COMBINED ALGORITHMS FOR CONSTRUCTING A SOLUTION TO THE TIME-OPTIMAL PROBLEM IN THREE-DIMENSIONAL SPACE BASED ON THE SELECTION OF EXTREME POINTS OF THE SCATTERING SURFACE Текст научной статьи по специальности «Математика»

URAL MATHEMATICAL JOURNAL, Vol. 8, No. 2, 2022, pp. 115-126

DOI: 10.15826/umj.2022.2.009

COMBINED ALGORITHMS FOR CONSTRUCTING A SOLUTION TO THE TIME-OPTIMAL PROBLEM IN THREE-DIMENSIONAL SPACE BASED ON THE SELECTION OF EXTREME POINTS OF THE SCATTERING SURFACE1

Pavel D. Lebedev

Krasovskii Institute of Mathematics and Mechanics, Ural Branch of the Russian Academy of Sciences, 16 S. Kovalevskaya Str., Ekaterinburg, 620108, Russian Federation

Ural Federal University, 19 Mira str., Ekaterinburg, 620002, Russian Federation

[email protected]

Alexander A. Uspenskii

Krasovskii Institute of Mathematics and Mechanics, Ural Branch of the Russian Academy of Sciences, 16 S. Kovalevskaya Str., Ekaterinburg, 620108, Russian Federation

[email protected]

Abstract: A class of time-optimal control problems in three-dimensional space with a spherical velocity vector is considered. A smooth regular curve r is chosen as the target set. We distinguish pseudo-vertices that are characteristic points on r and responsible for the appearance of a singularity in the function of the optimal result. We reveal analytical relationships between pseudo-vertices and extreme points of a singular set belonging to the family of bisectors. The found analytical representation for the extreme points of the bisector is taken as the basis for numerical algorithms for constructing a singular set. The effectiveness of the developed approach for solving non-smooth dynamic problems is illustrated by an example of numerical-analytical construction of resolving structures for the time-optimal control problem.

Keywords: Time-optimal problem, Dispersing surface, Bisector, Pseudo-vertex, Extreme point, Curvature, Singular set, Frenet—Serret frame (TNB frame).

1. Introduction

This study continues the series of works by the authors on the development of methods and algorithms for constructing solutions to time-optimal control problems with a constant velocity vector and various geometry of target sets [6, 19]. Previously accumulated experience in solving plane problems [13] was transferred to three-dimensional space [3, 14], expanded, and supplemented with new methods and constructions. In this paper, the authors consider a time-optimal control problem in which a sufficiently smooth regular spatial curve is chosen as the target set. The optimal result function is not differentiable over the entire domain of consideration [2]. A combined approach is applied in its construction, which combines analytical methods for identifying the features of the solution of the problem and numerical algorithms for constructing the solution as a whole. To find

1This research was supported by the Russian Science Foundation (grant no. 19-11-00105, https://rscf.ru/en/project /19-11-00105/).

= = = = =

• _Task item A_
Answer these from the paper on the time-optimal problem, marking each answer the same way.
(i) On which pages of the Ural Mathematical Journal does the paper appear?
(ii) According to the abstract, what is taken as the basis for the numerical algorithms for constructing a singular set?
(iii) What is the number of the Russian Science Foundation grant?
• _Task item B_
List every keyword given on the "Keywords" line of the paper on the time-optimal problem, in the order they appear.

• _Source material_

= = = = =

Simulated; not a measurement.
{"material": "MoTeSe on HfS₂", "family": "stacked monolayers of transition-metal dichalcogenides", "design": {"first": "HfS2", "second": "MoTeSe"}, "what": "The band offsets of one monolayer on another. The barrier for an electron is the second sheet's conduction edge less the first's, and for a hole the first's valence edge less the second's. Where a sheet's two faces are of different elements, the one named last faces the other sheet. A polar sheet's free structure may be given either way up. No sheet's stability was tested. Structures are Cartesian, in Å.", "method": "Each free sheet is relaxed in r²SCAN+rVV10 within its structure type, after a rough relaxation in PBEsol. Its band edges against the vacuum are HSE06's, with r²SCAN's shift by spin–orbit coupling. A slightly strained common cell, relaxed in r²SCAN+rVV10, adds the dipole that joining makes. It stands for a twisted or incommensurate stack, on which the spacing and binding depend. The sheets' mixing of states and screening of each other are left out, as are excitons, and an alloy is one ordered cell. All is in VASP, without spin polarisation.", "check_against_measurements": {"summary": "Five measured barriers for electrons, all between dichalcogenides of Mo, W or Pt, were missed by 0.07 eV on average, and the difference between two that share a sheet by 0.13 eV, against 0.29 for predicting no change. Three are differences of excitons' energies that neglect their binding, so are probably too small (Baranowski 2017, Catanzaro 2023, Zhao 2024), one is converted from a valence offset (Li 2021, with Goryca 2019's gaps), and the only one from tunnelling spectra was missed by 0.26 eV (Zhang 2025). No polar sheet, no sheet of Zr, Hf or Pd, and no gap or binding energy was checked.", "properties": {"barrier for electrons": {"bar": "missed, with only five measured junctions and four independent changes, where it asks for six of each (their error in a change was 0.13 eV, against 0.29 for predicting none)", "least_change_taken_as_resolved": "0.3 eV"}}, "failed": {"barrier for holes": "an error in a change of 1.12 eV, against a bar of 0.35 and 1.07 for predicting no change, mostly through three doubtful measurements among nine"}}, "first": {"name": "HfS2", "formula": "HfS2", "structure_type": "octahedra, like CdI₂", "edges_against_the_facing_vacuum_eV": {"r2SCAN": {"valence": -6.692, "conduction": -5.065}, "HSE06": {"valence": -6.999, "conduction": -4.911}, "HSE06_with_spin_orbit_shift": {"valence": -6.925, "conduction": -4.918}}, "edges_in_this_cell's_zone": ["Γ", "M"], "gap_eV": 2.007, "least_direct_gap_eV": 2.883, "vacuum_rise_from_far_to_facing_side_eV": 0.0, "before_relaxing": {"symbols": ["S", "Hf", "S"], "cell": [[3.6465, 0.0, 0.0], [-1.82325, 3.157962, 0.0], [0.0, 0.0, 16.877623]], "positions": [[-0.0, 2.105308, 7.0], [0.0, 0.0, 8.438812], [1.82325, 1.052654, 9.877623]]}, "relaxed": {"symbols": ["S", "Hf", "S"], "cell": [[3.628752, 0.0, 0.0], [-1.814376, 3.142591, 0.0], [0.0, 0.0, 16.875097]], "positions": [[-0.0, 2.095061, 7.0], [-0.0, 0.0, 8.437548], [1.814376, 1.04753, 9.875097]]}}, "second": {"name": "MoTeSe", "formula": "MoTeSe", "structure_type": "trigonal prisms, like MoS₂", "edges_against_the_facing_vacuum_eV": {"r2SCAN": {"valence": -5.721, "conduction": -4.343}, "HSE06": {"valence": -5.924, "conduction": -4.208}, "HSE06_with_spin_orbit_shift": {"valence": -5.808, "conduction": -4.215}}, "edges_in_this_cell's_zone": ["K", "K"], "gap_eV": 1.592, "least_direct_gap_eV": 1.592, "vacuum_rise_from_far_to_facing_side_eV": 0.82, "before_relaxing": {"symbols": ["Se", "Mo", "Te"], "cell": [[3.3536, 0.0, 0.0], [-1.6768, 2.904303, 0.0], [0.0, 0.0, 17.613473]], "positions": [[-0.0, 1.936202, 7.0], [0.0, 0.0, 8.674731], [-0.0, 1.936202, 10.613473]]}, "relaxed": {"symbols": ["Se", "Mo", "Te"], "cell": [[3.423682, 0.0, 0.0], [-1.711841, 2.964995, 0.0], [0.0, 0.0, 17.458476]], "positions": [[-0.0, 1.976664, 7.0], [-0.0, 0.0, 8.606471], [-0.0, 1.976664, 10.458476]]}}, "alignment": "type II, with electrons in HfS₂ and holes in MoTeSe, 0.95 eV apart", "barriers_from_first_into_second_eV": {"electron": 0.643, "hole": -1.058}, "stack": {"principal_strains": [[-0.009, -0.009], [0.0092, 0.0092]], "spacing_A": 3.366, "rigid_binding_meV_per_A2": 15.72, "rise_of_second_sheet_by_the_dipole_eV": -0.059, "before_relaxing": {"symbols": ["S", "Hf", "S", "S", "Hf", "S", "S", "Hf", "S", "S", "Hf", "S", "S", "Hf", "S", "S", "Hf", "S", "S", "Hf", "S", "S", "Hf", "S", "S", "Hf", "S", "S", "Hf", "S", "S", "Hf", "S", "S", "Hf", "S", "Se", "Mo", "Te", "Se", "Mo", "Te", "Se", "Mo", "Te", "Se", "Mo", "Te", "Se", "Mo", "Te", "Se", "Mo", "Te", "Se", "Mo", "Te", "Se", "Mo", "Te", "Se", "Mo", "Te", "Se", "Mo", "Te", "Se", "Mo", "Te", "Se", "Mo", "Te", "Se", "Mo", "Te"], "cell": [[12.457825, 0.0, 0.0], [-6.228913, 10.788793, 0.0], [0.0, 0.0, 23.672573]], "positions": [[-1.038152, 8.990661, 7.0], [-3.114457, 8.990661, 8.437548], [-2.076305, 7.192529, 9.875097], [-1.038152, 5.394397, 7.0], [-3.114457, 5.394397, 8.437548], [-2.076305, 3.596264, 9.875097], [2.076304, 7.192529, 7.0], [-0.0, 7.192529, 8.437548], [1.038152, 5.394397, 9.875097], [5.190761, 8.990661, 7.0], [3.114456, 8.990661, 8.437548], [4.152608, 7.192529, 9.875097], [2.076304, 3.596264, 7.0], [-0.0, 3.596264, 8.437548], [1.038152, 1.798132, 9.875097], [5.190761, 5.394397, 7.0], [3.114456, 5.394397, 8.437548], [4.152608, 3.596264, 9.875097], [-4.152608, 7.192529, 7.0], [6.228912, 7.192529, 8.437548], [7.267064, 5.394397, 9.875097], [2.076305, 0.0, 7.0], [0.0, 0.0, 8.437548], [-5.190761, 8.990661, 9.875097], [5.190761, 1.798132, 7.0], [3.114456, 1.798132, 8.437548], [4.152608, -0.0, 9.875097], [8.305217, 3.596264, 7.0], [6.228913, 3.596264, 8.437548], [7.267064, 1.798132, 9.875097], [8.305217, 0.0, 7.0], [6.228913, 0.0, 8.437548], [1.038151, 8.990661, 9.875097], [-1.038152, 1.798132, 7.0], [9.343369, 1.798132, 8.437548], [10.381521, -0.0, 9.875097], [7.018059, 5.702714, 13.214097], [7.497207, 7.639164, 14.820568], [7.018059, 5.702714, 16.672573], [7.976354, 2.383085, 13.214097], [8.455501, 4.319536, 14.820568], [7.976354, 2.383085, 16.672573], [2.705735, 9.85225, 13.214097], [9.413795, 0.999907, 14.820568], [2.705735, 9.85225, 16.672573], [3.664029, 6.532621, 13.214097], [4.143177, 8.469072, 14.820568], [3.664029, 6.532621, 16.672573], [4.622324, 3.212992, 13.214097], [5.101471, 5.149443, 14.820568], [4.622324, 3.212992, 16.672573], [-0.648295, 10.682157, 13.214097], [6.059765, 1.829814, 14.820568], [-0.648295, 10.682157, 16.672573], [0.31, 7.362528, 13.214097], [0.789147, 9.298979, 14.820568], [0.31, 7.362528, 16.672573], [1.268294, 4.042899, 13.214097], [1.747441, 5.97935, 14.820568], [1.268294, 4.042899, 16.672573], [2.226588, 0.723271, 13.214097], [2.705736, 2.659721, 14.820568], [2.226588, 0.723271, 16.672573], [-3.04403, 8.192435, 13.214097], [-2.564883, 10.128886, 14.820568], [-3.04403, 8.192435, 16.672573], [-2.085736, 4.872807, 13.214097], [-1.606589, 6.809257, 14.820568], [-2.085736, 4.872807, 16.672573], [11.330384, 1.553178, 13.214097], [-0.648294, 3.489629, 14.820568], [11.330384, 1.553178, 16.672573], [6.059765, 9.022342, 13.214097], [0.31, 0.17, 14.820568], [6.059765, 9.022342, 16.672573]]}, "relaxed": {"symbols": ["S", "Hf", "S", "S", "Hf", "S", "S", "Hf", "S", "S", "Hf", "S", "S", "Hf", "S", "S", "Hf", "S", "S", "Hf", "S", "S", "Hf", "S", "S", "Hf", "S", "S", "Hf", "S", "S", "Hf", "S", "S", "Hf", "S", "Se", "Mo", "Te", "Se", "Mo", "Te", "Se", "Mo", "Te", "Se", "Mo", "Te", "Se", "Mo", "Te", "Se", "Mo", "Te", "Se", "Mo", "Te", "Se", "Mo", "Te", "Se", "Mo", "Te", "Se", "Mo", "Te", "Se", "Mo", "Te", "Se", "Mo", "Te", "Se", "Mo", "Te"], "cell": [[12.457825, 0.0, 0.0], [-6.228913, 10.788793, 0.0], [0.0, 0.0, 23.704374]], "positions": [[-1.038902, 8.989324, 7.000637], [-3.114479, 8.991416, 8.453173], [-2.074012, 7.190188, 9.905029], [-1.036602, 5.393948, 7.00039], [9.343211, 5.395044, 8.45217], [10.381538, 3.592221, 9.90445], [2.07529, 7.194298, 7.000509], [-0.000347, 7.192395, 8.453267], [1.038052, 5.396762, 9.904863], [5.19075, 8.990185, 7.000148], [3.114484, 8.990229, 8.453292], [4.155878, 7.196667, 9.898934], [2.074262, 3.595043, 7.000198], [-0.000301, 3.595985, 8.45365], [1.036803, 1.79963, 9.907084], [5.19222, 5.394801, 7.000398], [3.113915, 5.393723, 8.451855], [4.149678, 3.598374, 9.896607], [-4.152575, 7.194344, 7.000407], [6.228544, 7.192826, 8.452438], [7.268248, 5.391869, 9.89439], [2.077709, 0.000574, 7.000176], [-4.9e-05, 0.000156, 8.453243], [7.270506, 8.990435, 9.903767], [5.189333, 1.799106, 7.00038], [3.114735, 1.798006, 8.453237], [4.149381, 9.1e-05, 9.905342], [8.304954, 3.593748, 7.000281], [6.229386, 3.596179, 8.452112], [7.263807, 1.796332, 9.900125], [8.307229, -0.000562, 7.000387], [6.229683, -0.000205, 8.452404], [1.038219, 8.991504, 9.906799], [-1.03879, 1.799068, 7.0], [9.343943, 1.798106, 8.453302], [10.382223, 0.000167, 9.906963], [7.016242, 5.705304, 13.278618], [7.496737, 7.640863, 14.865389], [7.01782, 5.702723, 16.704374], [7.979874, 2.385971, 13.272151], [8.456271, 4.320536, 14.865871], [7.976232, 2.383214, 16.704141], [2.704838, 9.851877, 13.265335], [9.414753, 0.999682, 14.863679], [2.705932, 9.852202, 16.703558], [3.660675, 6.529216, 13.273391], [4.142206, 8.468798, 14.864681], [3.664221, 6.532682, 16.704099], [4.625481, 3.209774, 13.276224], [5.100891, 5.149092, 14.866931], [4.622385, 3.213134, 16.704253], [-0.64533, 10.68203, 13.266829], [6.06135, 1.829105, 14.865828], [-0.64837, 10.682477, 16.703991], [0.308233, 7.361413, 13.264637], [0.789458, 9.298359, 14.864218], [0.310081, 7.362334, 16.703894], [1.269607, 4.040581, 13.26683], [1.746056, 5.978406, 14.864763], [1.268492, 4.043141, 16.703796], [2.228012, 0.720051, 13.265214], [2.705562, 2.658677, 14.864329], [2.226632, 0.723369, 16.703531], [-3.045178, 8.195005, 13.267154], [-2.564345, 10.129257, 14.864182], [-3.043918, 8.192276, 16.703941], [-2.085202, 4.876669, 13.268184], [-1.60685, 6.810158, 14.864664], [-2.085869, 4.872525, 16.703888], [11.329986, 1.554459, 13.263665], [-0.648417, 3.489517, 14.863316], [11.33023, 1.552967, 16.703481], [6.055072, 9.022511, 13.268473], [0.309793, 0.170358, 14.862778], [6.060014, 9.022525, 16.703833]]}}, "run_times": ["r²SCAN+rVV10 relaxation of a free sheet in VASP, on 9×9 k-points, 2 runs (3 atoms): 265 to 276 s each on 16 vCPUs (Intel Xeon).", "r²SCAN and HSE06 bands of a free sheet in VASP, on 18×18 k-points, 2 runs (3 atoms): 206 to 312 s each on 16 vCPUs (Intel Xeon).", "r²SCAN bands of a free sheet with spin–orbit coupling in VASP, on 36×36 k-points, 2 runs (3 atoms): 416 to 525 s each on 16 vCPUs (AMD EPYC, Intel Xeon).", "r²SCAN+rVV10 search for the stack's spacing in VASP, on 2×2 k-points (75 atoms): 1,040 s on 60 vCPUs (AMD EPYC).", "r²SCAN+rVV10 relaxation of the stack in VASP, on 2×2 k-points (75 atoms): 1,705 s on 60 vCPUs (AMD EPYC).", "r²SCAN+rVV10 energy and dipole of the stack in VASP, on 2×2 k-points (75 atoms): 799 s on 60 vCPUs (Intel Xeon).", "r²SCAN+rVV10 energy and dipole of the stack's lower sheet in VASP, on 2×2 k-points (36 atoms): 537 s on 60 vCPUs (Intel Xeon).", "r²SCAN+rVV10 energy and dipole of the stack's upper sheet in VASP, on 2×2 k-points (39 atoms): 553 s on 60 vCPUs (AMD EPYC)."]}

= = = = =

• _Response area A_
(i) Pages 115-126.
(ii) The found analytical representation for the extreme points of the bisector.
(iii) 19-11-00105.

• _Response area B_
- Time-optimal problem
- Dispersing surface
- Bisector
- Pseudo-vertex
- Extreme point
- Curvature
- Singular set
- Frenet—Serret frame (TNB frame)